Difference between character set and codepage?

cursusductus
4.Dec.2007 3.34am
cursusductus's picture

Hi everybody, I’m trying to translate these two terms to spanish; They are often used interchangeably. As I can understand, character set is a collection of characters, “suerte” in spanish, and a codepage is a coded character set (or multiple sets) used by an operative system.
So, UNICODE is a codepage or an encoding? I’m getting crazy!
thanks



Mark Simonson
4.Dec.2007 5.30am
Mark Simonson's picture

A character set is all the characters in a font. It might be a few hundred or many thousands.

A codepage is the set of characters (or a subset in a large font) that can be typed directly from the keyboard for a particular keyboard layout.

A codepage and “an encoding” are essentially the same thing. Most codepages correspond to character sets in older 8-bit (256-character) font encoding schemes, such as ASCII.

Unicode is a standard system for assigning unique codes to semantically distinct characters in most of the world’s languages.

In modern OpenType Unicode-based fonts: Unicode > character sets >= codepages

(This is a bit of a simplification, and I have not even talked about glyphs vs. characters...)


Tim Ahrens
4.Dec.2007 6.23am
Tim Ahrens's picture

Jukka Korpela’s Tutorial on character code issues is quite an extensive explanation of the subject: http://www.cs.tut.fi/~jkorpela/chars.html


j.hadley
4.Dec.2007 2.57pm
j.hadley's picture

As to Unicode in particular I’d recommend The Unicode Consortium FAQ at http://www.unicode.org/faq/ as well as the “What is Unicode” discussion at http://www.unicode.org/standard/WhatIsUnicode.html.


cursusductus
5.Dec.2007 9.28am
cursusductus's picture

Thank you, I’m reading all this material (I knew Unicode, but somethings are not very well explained). I apreciate specially the simplification of Mark’s answer, it helps to clarify. I’ll go on studing.


Thomas Phinney
6.Dec.2007 8.36pm
Thomas Phinney's picture

All codepages are character sets, but not all character sets are codepages.

A character set is any specific collection of characters. You could consider any given font to have its own character set, which may or may not be the same as some externally-defined one.

A codepage is a character set used by a computer, usually OS specific, usually to support a specific language or set of languages.

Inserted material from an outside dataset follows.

Computed values

Calculations on the (110) facet of BaMg3 (space group Fm-3m) (22.0 Å slab) with LDA yield a work function φ of 2.8 eV. With PBEsol, we obtain for the (101) facet of K2SCl4Br2 (space group I4/m) (5.7 Å slab) a surface energy of 0.1 J/m^2. With r2SCAN, we obtain for a neutral Al vacancy (site 1 of 2) in Sc2Al3N5 (space group Imm2) (50-atom cell, from the pure elements) an energy of formation of 9.1 eV. With r2SCAN, we obtain for the (100) facet of WRhPtNi (space group I-4m2) (7.6 Å slab) a work function φ of 5.1 eV. With TM, we obtain for Sc2IrBiO8 (space group Cmmm) (remark: not the ground state) a maximum local spin moment of 1.107 μ_B. Calculations on a neutral Ge-on-Ag antisite in CaAg2GeF8 (space group Cmmm) (24-atom cell) with DD-RSH-CAM yield a calculated E_LUMO − E_HOMO of 4.265 eV, a total spin moment ms of the cell of 1 μ_B and a maximum local spin moment of 0.263 μ_B. Calculations on Ga4NAs2Sb (space group I-4) with HSE06 yield a calculated widest band gap in the vicinity of the Fermi level of 0.407 eV and a calculated E_LUMO − E_HOMO of 0.407 eV. With PBEsol, we obtain for Ga5N3As2 (space group C2) (remark: doubtful) a directional harmonic mean hole mass ⟨1/mh*⟩⁻¹ of 0.149 m₀.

For example, MacRoman is a codepage. Windows codepage 1250 (Eastern European) is a codepage. Many codepages are single-byte character sets - that is, they contain no more than 256 characters.

Regards,

T


cursusductus
12.Dec.2007 1.33am
cursusductus's picture

Thanks, Thomas, so UNICODE is a codepage? or a meta-codepage?


Mark Simonson
12.Dec.2007 8.57am
Mark Simonson's picture

Unicode is not a codepage, and I’m not sure if “meta-codepage” would be a useful description, either.

Think of Unicode as a set of all possible character codes. A codepage is a subset of character codes in a particular order, usually limited to 256 characters.

A little background: A “page” is a block or section of computer memory. In early personal computer systems, a page of memory was 256 bytes, the largest number that can be represented with 8 bits. Before Unicode, most standard character code systems used 8-bit encoding, so it was not possible to have more than 256 characters. So, an 8-bit character set could be thought of as a “page”, and a codepage usually refers to any standard pre-Unicode 8-bit character set.


Mark Simonson
12.Dec.2007 9.01am
Mark Simonson's picture

On second thought, maybe “meta-codepage” works, if you take it to mean “beyond codepage”.


Artur Schmal
12.Dec.2007 9.42am
Artur Schmal's picture

Maybe it helps understanding how codepages work if you are aware that a single character can be represented in various codepages. So for example, the lowercase ’a’ is represented the MacRoman codepage as well as in the Windows 1252 codepage (and in many more).

Think of Unicode as a label attached to the character via which the character can be accessed by app’s and OS’s. Some apps and OS’s address characters through their name, some through their unicode.

Hope this helps,

Artur


Thomas Phinney
19.Dec.2007 11.50pm
Thomas Phinney's picture

Unicode is a single very large (and still growing) character set and encoding, which encompasses essentially all the standard computer character sets that predated it.

Most any computer codepage can be mapped to Unicode and back. However, in computer systems Unicode is largely replacing codepage based approaches, and for good reasons. Instead of having dozens of codepages each using (and re-using) the same numbered slots for different characters, each character gets its own unique numbered slot in Unicode.

T